* **Task goal**
Reproduce only the lines of the material below that start at the line containing "ΔHf 2.81 eV" and stop at the line containing "ΔHf -0.29 eV". Keep both end lines.
━━━━━━━━━━━━━━━━━━━━━━━━━━━━━━
Crystal  Symmetry  System  Method  Remark  Result  measured
HfSn3S2Se6  P3m1  I(Se) center (site 3 of 6), 1 out of 18  PBE+D3(BJ)  doubtful  net magnetic moment of the simulation cell (spin only) 0.458 μB; maximum atom-resolved spin moment 0.078 μB  -
marcasite-type RuSb2  Pnnm  (100) surface, 15.0 Å film  PW91  -  WF 4.60 eV  -
B1 SrO  -  -  PBE+D3(BJ)  -  volume per atom 17.2 A^3/atom  volume = 17.19 Å³/atom (298 K, diffraction)
Nb3CN2 (11-20) surface  P-6m2  d_slab = 6.0 Å  PBE  -  WF 3.99 eV  -
B2 YRh  Pm-3m  (110) surface, 19.1 Å film  rev-vdW-DF2  -  density of states within about 0.2 eV of the Fermi energy 0.617 states/eV per atom  -
D019 Fe3Ga  -  -  PW91  -  density of states within about 0.2 eV of the Fermi energy 0.719 states/eV per atom; spin polarization around the Fermi energy 8.98 %; maximum atom-resolved spin moment 2.151 μB  Fe3Ga (Fm-3m): ordered moment = 2.18 μB (for Fe, 298 K, site D)
ordered Rb0.5K0.5Ba0.5Sr2.5  Amm2  -  PET-OMat-S (machine-learned potential)  -  bulk modulus B0 8 GPa  -
Ga2AlSbAs2 (100) surface  Imm2  d_slab = 8.3 Å  RPBE  doubtful: it includes the strain energy of another functional's geometry  surface energy 0.45 J/m²  -
BiSbSTe2  Cm  -  PET-OMAD-S (machine-learned potential)  -  minimum optical phonon frequency ω_min at the Γ point (imaginary modes negative) 34.30 1/cm  -
NaBH4  P42/nmc  (001) surface, 5.8 Å film  PBEsol  -  ionization energy 6.77 eV  -
ordered In0.25Ga0.25Al0.5N  Pm  Sn(Ga) center, 1 out of 4  PBE  -  lattice parameter a 5.308 angstrom; unit-cell parameter b 3.269 angstrom; unit-cell edge length c 5.747 angstrom; mean dopant–neighbour distance over the 4 closest atoms 2.133 angstrom; relative change in volume per atom 2.613 %  -
Mo4FeCoB4  P4/m  -  SCAN  -  calculated energy band gap 0.00 eV  -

## Sn4AuGd2 in P-4m2
PBEsol results
mean atomic volume: 25 Å^3/atom

## MoRh in R-3m
PBE results
DOS within ~0.2 eV of EF: 0.944 states/eV per atom
average band velocity magnitude at EF: 5.798 10⁵ m/s

## ZrTaCN in P4/mmm
PBE results
minimum optical phonon frequency ω_min at the Γ point (imaginary modes negative): 173.9 cm⁻¹

## TiMoCu6 in Pmm2
rSCAN results
remark: doubtful: it includes the strain energy of another functional's geometry
ΔEf: 0.1 eV atom⁻¹

## PtCoMn2 in P4/mmm
TPSS results
DOS within ~0.2 eV of EF: 0.471 states/eV per atom
average band velocity magnitude at EF: 3.653 10⁵ m/s
electron spin polarization in an energy window around EF: 82.92 %
maximum local spin moment: 3.427 Bohr magnetons

## Bi2NbTa in Imm2
r2SCAN results
Voigt–Reuss–Hill shear modulus: 42.94 GPa
E_VRH: 115.2 GPa
Poisson's ratio νH in the Hill approximation: 0.341
longitudinal wave speed cL in a polycrystal: 3.769 km/s
transverse acoustic velocity vT in polycrystalline form: 1.851 km/s
θD from the mean sound velocity: 217.9 K

## CdTe, +1.5% biaxial strain in the (001) plane
LDA results
remark: without LO-TO splitting
highest-frequency Γ mode without LO–TO splitting: 149 cm⁻¹
experimental value: unstrained CdTe (F-43m): highest zone-centre phonon = 141 cm⁻¹ (Raman scattering)

## YIr5 in P6/mmm
r2SCAN+SOC results
mean atomic volume: 17 Å^3/atom

## AlLiSe2 in R-3m
PET-OMat-S (machine-learned potential) results
remark: without LO-TO splitting
highest-frequency Γ mode without LO–TO splitting: 395 cm⁻¹

## Al7CoTa4 in Imm2
PBE results
theoretical density: 8.524 g/cm^3
average nearest-neighbor distance ⟨dNN⟩: 2.718 angstrom
a-axis length: 3.898 angstrom
b: 3.963 angstrom
cell parameter along the c axis: 24.51 angstrom
average nearest-neighbor distance at the 12-coordinate Ta site: 2.826 angstrom

## Pb4SSe3 in P-6m2
LDA results
remark: doubtful: it includes the strain energy of another functional's geometry
ΔEf: -0.4 eV atom⁻¹

## Ba2NF in P-3m1, +1.5% biaxial strain in the (0001) plane
PBE results
mean atomic volume: 24 Å^3/atom

## Cr4Na4PAs3 in Pmm2, +2.4% uniaxial strain along [001]
SCAN results
net spin moment: 0.9 Bohr magnetons per atom

## AlGa2InO6 in Cm, -0.75% biaxial strain in the (010) plane
PBEsol results
total energy per atom referenced to zero strain: 1.463 meV per atom
mean in-plane stress σ∥ (positive = tensile): -2.480 GPa

## Cu4AgPt in Pm
PBEsol results
mean atomic volume: 13 Å^3/atom

## MnCdO2 in R-3m
SevenNet-l3i5 (machine-learned potential) results
Voigt–Reuss–Hill shear modulus: 44.65 GPa
E_VRH: 119.0 GPa
elastic constant C11: 175.6 GPa
elastic constant C12: 84.76 GPa
elastic constant C13: 89.02 GPa
elastic constant C33: 192.5 GPa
| crystal | symmetry | case | theory | remark | result |
|---|---|---|---|---|---|
| WMoO6 | Pmn21 | sheet, 1 layer | r²SCAN | - | computed band gap 1.45 eV |
| (110) Hf2CN surface | P4/mmm | 9.1 Å thin film | AM05 | - | computed band gap 0.00 eV |
| ordered Ga0.2Al0.8P | I-4 | - | GGA-PBE | - | hole mass (harmonic mean over directions) 0.320 m_e; shear modulus (Hill average) 47.84 GPa; Young's modulus (Hill average) 120.0 GPa; elastic constant C11 135.7 GPa; elastic constant C12 49.30 GPa |
| Y2AlN3 | R3 | neutral N vacancy (next to 1 Al and 3 Y), 24-atom cell, from the pure elements | GGA-PBE | doubtful: it includes the strain energy of another functional's geometry | formation energy 4.18 eV |
| brucite H2MgO2 | - | freestanding sheet, number of layers: 4 | rVV10 | - | cleavage energy 0.57 J/m2 |
| VGe2Sb | R3m | - | PET-OMAD-S (machine-learned potential) | without LO-TO splitting | highest zone-center phonon 260 cm-1 |
| RuRhAl2 | P4/mmm | Au substitutional on Rh, 12.5% Au doping | GGA-PBEsol | - | density of states within about 0.4 eV of the Fermi level 0.327 states/eV per atom |
| Mg3Cd | P63/mmc | (10-10) surface, 10.9 Å film | revPBE+D3(BJ) | - | work function 3.75 eV |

Q: What does rMGGAC give for BaCdO2 (space group R-3m)?
A: The electron effective mass is 0.32 m_0.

Computed values

With PBEsol, we obtain for the (110) surface of L10 FePt in P4/mmm (9.5 Å film) an avg. NN distance rNN of 2.615 angstrom, a height difference between the highest and lowest nuclei in the film of 7.537 angstrom and a minimum nearest-neighbour distance of 2.602 angstrom.

With PBE, we obtain for the (001) surface plane of FeSi-type RuSi (t_film = 4.7 Å) an avg. NN distance rNN of 2.395 angstrom, a height difference between the highest and lowest nuclei in the film of 3.026 angstrom and a minimum nearest-neighbour distance of 2.392 angstrom.

Calculations on the (101̄0) surface plane of Bi₂NiPd in No. 164 (t_film = 14.7 Å) with PBE yield an avg. NN distance rNN of 2.719 angstrom, a height difference between the highest and lowest nuclei in the film of 13.14 angstrom and a minimum nearest-neighbour distance of 2.680 angstrom.

Calculations on the (010) surface of TaMo5 in Cmmm (20.2 Å film) with PBE yield an avg. NN distance rNN of 2.717 angstrom, a height difference between the highest and lowest nuclei in the film of 18.00 angstrom and a minimum nearest-neighbour distance of 2.651 angstrom.

Calculations on the (112̄0) surface plane of Au₂InSb₂Sn in No. 160 (t_film = 4.8 Å) with PBE yield an avg. NN distance rNN of 2.788 angstrom, a height difference between the highest and lowest nuclei in the film of 3.209 angstrom and a minimum nearest-neighbour distance of 2.760 angstrom.

Calculations on a 2D sheet of MoNbS₆W in No. 8 (1-layer) with PBE+D3(BJ) yield an avg. NN distance rNN of 2.415 angstrom, a distance between the outermost atomic planes of 3.149 angstrom, a cell length a of 3.221 angstrom and a unit-cell edge length b of 16.74 angstrom.

With PBE, we obtain for the (010) surface of SiO2 in Cc (13.2 Å film) an avg. NN distance rNN of 1.593 angstrom, a height difference between the highest and lowest nuclei in the film of 12.10 angstrom and a minimum nearest-neighbour distance of 1.535 angstrom.

Calculations on the (112̄0) surface plane of HgSSeZn in No. 156 (t_film = 6.1 Å) with r2SCAN yield an avg. NN distance rNN of 2.362 angstrom, a height difference between the highest and lowest nuclei in the film of 4.422 angstrom and a minimum nearest-neighbour distance of 2.248 angstrom.

With PBEsol, we obtain for the (112̄0) surface plane of GePbSn₂ in No. 156 (t_film = 6.7 Å) an avg. NN distance rNN of 2.752 angstrom, a height difference between the highest and lowest nuclei in the film of 5.440 angstrom and a minimum nearest-neighbour distance of 2.682 angstrom.

Calculations on the (110) surface plane of Al₂CoNi in No. 25 (t_film = 6.5 Å) with PBE yield an avg. NN distance rNN of 2.428 angstrom, a height difference between the highest and lowest nuclei in the film of 4.666 angstrom and a minimum nearest-neighbour distance of 2.366 angstrom.

With PBEsol, we obtain for the (100) surface plane of Al₃As₃Ga₂P₂ in No. 44 (t_film = 7.9 Å) an avg. NN distance rNN of 2.388 angstrom, a height difference between the highest and lowest nuclei in the film of 6.557 angstrom and a minimum nearest-neighbour distance of 2.325 angstrom.

With PBE, we obtain for the (001) surface plane of karrooite (MgO₅Ti₂) (t_film = 10.1 Å) an avg. NN distance rNN of 1.852 angstrom, a height difference between the highest and lowest nuclei in the film of 9.075 angstrom and a minimum nearest-neighbour distance of 1.685 angstrom.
* LiPt6Pd (P4/mmm), neutral missing lithium atom (VLi), 32-atom cell, from the pure elements: DFT-PBE defect formation enthalpy ΔHf 2.31 eV
* ordered Sn0.125Si0.375Ge0.5 (P-4m2), neutral germanium antisite on the tin site (GeSn), 32-atom cell, from the pure elements: PET-OMat-S (machine-learned potential) defect formation enthalpy ΔHf -0.25 eV
* Ag2AlGaS4 (I-4), neutral aluminum antisite on the gallium site (AlGa), 32-atom cell, from the pure elements: DFT-PBEsol defect formation enthalpy ΔHf -0.97 eV
* pyrite-type nickel diarsenide (Pa-3), neutral missing nickel atom (VNi), 24-atom cell, As-rich: DFT-PBE defect formation enthalpy ΔHf 1.99 eV
* zirconium ditelluride (ZrTe2) (P-3m1), neutral hydrogen interstitial (H_{i}), under -0.75% of biaxial strain in the (0001) plane, 27-atom cell, Zr-rich: PET-MAD-S 1.6 (machine-learned potential) (remark: doubtful: it includes the strain energy of another functional's geometry) defect formation enthalpy ΔHf 0.40 eV
* zirconium trichloride (ZrCl3) (P63/mcm), neutral nitrogen interstitial (N_{i}), 24-atom cell, Cl-rich: PET-OMat-S (machine-learned potential) (remark: doubtful: it includes the strain energy of another functional's geometry) defect formation enthalpy ΔHf 1.85 eV
* Ge2SiC3 (Cm), neutral silicon antisite on the carbon site (SiC) (site 3 of 3), 36-atom cell, from the pure elements: DFT-PBE defect formation enthalpy ΔHf 0.73 eV
* ScAl2N3 (P63mc), neutral N vacancy (next to 4 Al), 48-atom cell, from the pure elements: DFT (r2SCAN) defect formation enthalpy ΔHf 6.02 eV
* beta-copper(I) iodide (P63mc), neutral hydrogen interstitial (H_{i}), 36-atom cell, I-rich: PBE+D3(BJ) (remark: doubtful: it includes the strain energy of another functional's geometry) defect formation enthalpy ΔHf 0.78 eV
* ordered Ge0.25Si0.75O2 (P2/m), neutral missing germanium atom (VGe), 48-atom cell, from the pure elements: MACE-MPA-0 (machine-learned potential) defect formation enthalpy ΔHf 9.91 eV
* Si3Sn (P-4m2), neutral Sn vacancy, under +1.6% of biaxial strain in the (001) plane, 32-atom cell, Si-rich: MACE-MPA-0 (machine-learned potential) defect formation enthalpy ΔHf 2.81 eV
* Ga2AlAs3 (P3m1), neutral aluminum antisite on the gallium site (AlGa) (site 2 of 2), 24-atom cell, from the pure elements: revPBE (remark: doubtful: it includes the strain energy of another functional's geometry) defect formation enthalpy ΔHf -0.29 eV
* Cd3S2Se (P3m1), neutral native cadmium interstitial (Cd_{i}), 36-atom cell, from the pure elements: DFT-PBEsol (remark: doubtful: it includes the strain energy of another functional's geometry) defect formation enthalpy ΔHf 1.48 eV
* ZrSi5N8 (I-4), neutral native nitrogen interstitial (N_{i}), 28-atom cell, from the pure elements: SevenNet-l3i5 (machine-learned potential) defect formation enthalpy ΔHf 2.33 eV
* WMo3S8 (Pmm2), neutral S vacancy (site 4 of 4), 24-atom cell, from the pure elements: r2SCAN+D3(BJ) defect formation enthalpy ΔHf 3.40 eV
* ScSbSeTe2 (R3m), neutral missing tellurium atom (VTe) (next to 3 Sc), under -1% of biaxial strain in the (0001) plane (on the ordered crystal's own axes), 35-atom cell, from the pure elements: DFT (LDA) (remark: doubtful: it includes the strain energy of another functional's geometry) defect formation enthalpy ΔHf 2.70 eV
With harmonic transition-state theory on r2SCAN+rVV10//rev-vdW-DF2, we obtain for the reaction Ru(acac)* + O* → Ru(CH3C(O)CHC(CH2)O)* + OH* on Ru(0001) (acac: acetylacetonate) (remark: the same calculation in rev-vdW-DF2 missed its lab check on barriers) a log10 of the forward rate constant in s⁻¹ (200 °C, per site at unit coverages) of -0.9, a log10 of the forward rate constant in s⁻¹ (300 °C, per site at unit coverages) of 1.3, a log10 of the forward rate constant in s⁻¹ (400 °C, per site at unit coverages) of 3.0 and a log10 of the backward rate constant in s⁻¹ (300 °C, per site at unit coverages) of 0.7.
Calculations on the surface reaction SiCH3* + H* → CH4* + Si* on the Mo(110) surface with harmonic transition-state theory on rev-vdW-DF2 (remark: this method missed its lab check on barriers; only an estimate, as no saddle converged) yield a log10 of the forward rate constant in s⁻¹ (200 °C, per site at unit coverages) of -3.5, a log10 of the forward rate constant in s⁻¹ (300 °C, per site at unit coverages) of -0.8, a log10 of the forward rate constant in s⁻¹ (400 °C, per site at unit coverages) of 1.1 and a log10 of the backward rate constant in s⁻¹ (300 °C, per site at unit coverages) of 4.3.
━━━━━━━━━━━━━━━━━━━━━━━━━━━━━━
* **Problem solution**
* Si3Sn (P-4m2), neutral Sn vacancy, under +1.6% of biaxial strain in the (001) plane, 32-atom cell, Si-rich: MACE-MPA-0 (machine-learned potential) defect formation enthalpy ΔHf 2.81 eV
* Ga2AlAs3 (P3m1), neutral aluminum antisite on the gallium site (AlGa) (site 2 of 2), 24-atom cell, from the pure elements: revPBE (remark: doubtful: it includes the strain energy of another functional's geometry) defect formation enthalpy ΔHf -0.29 eV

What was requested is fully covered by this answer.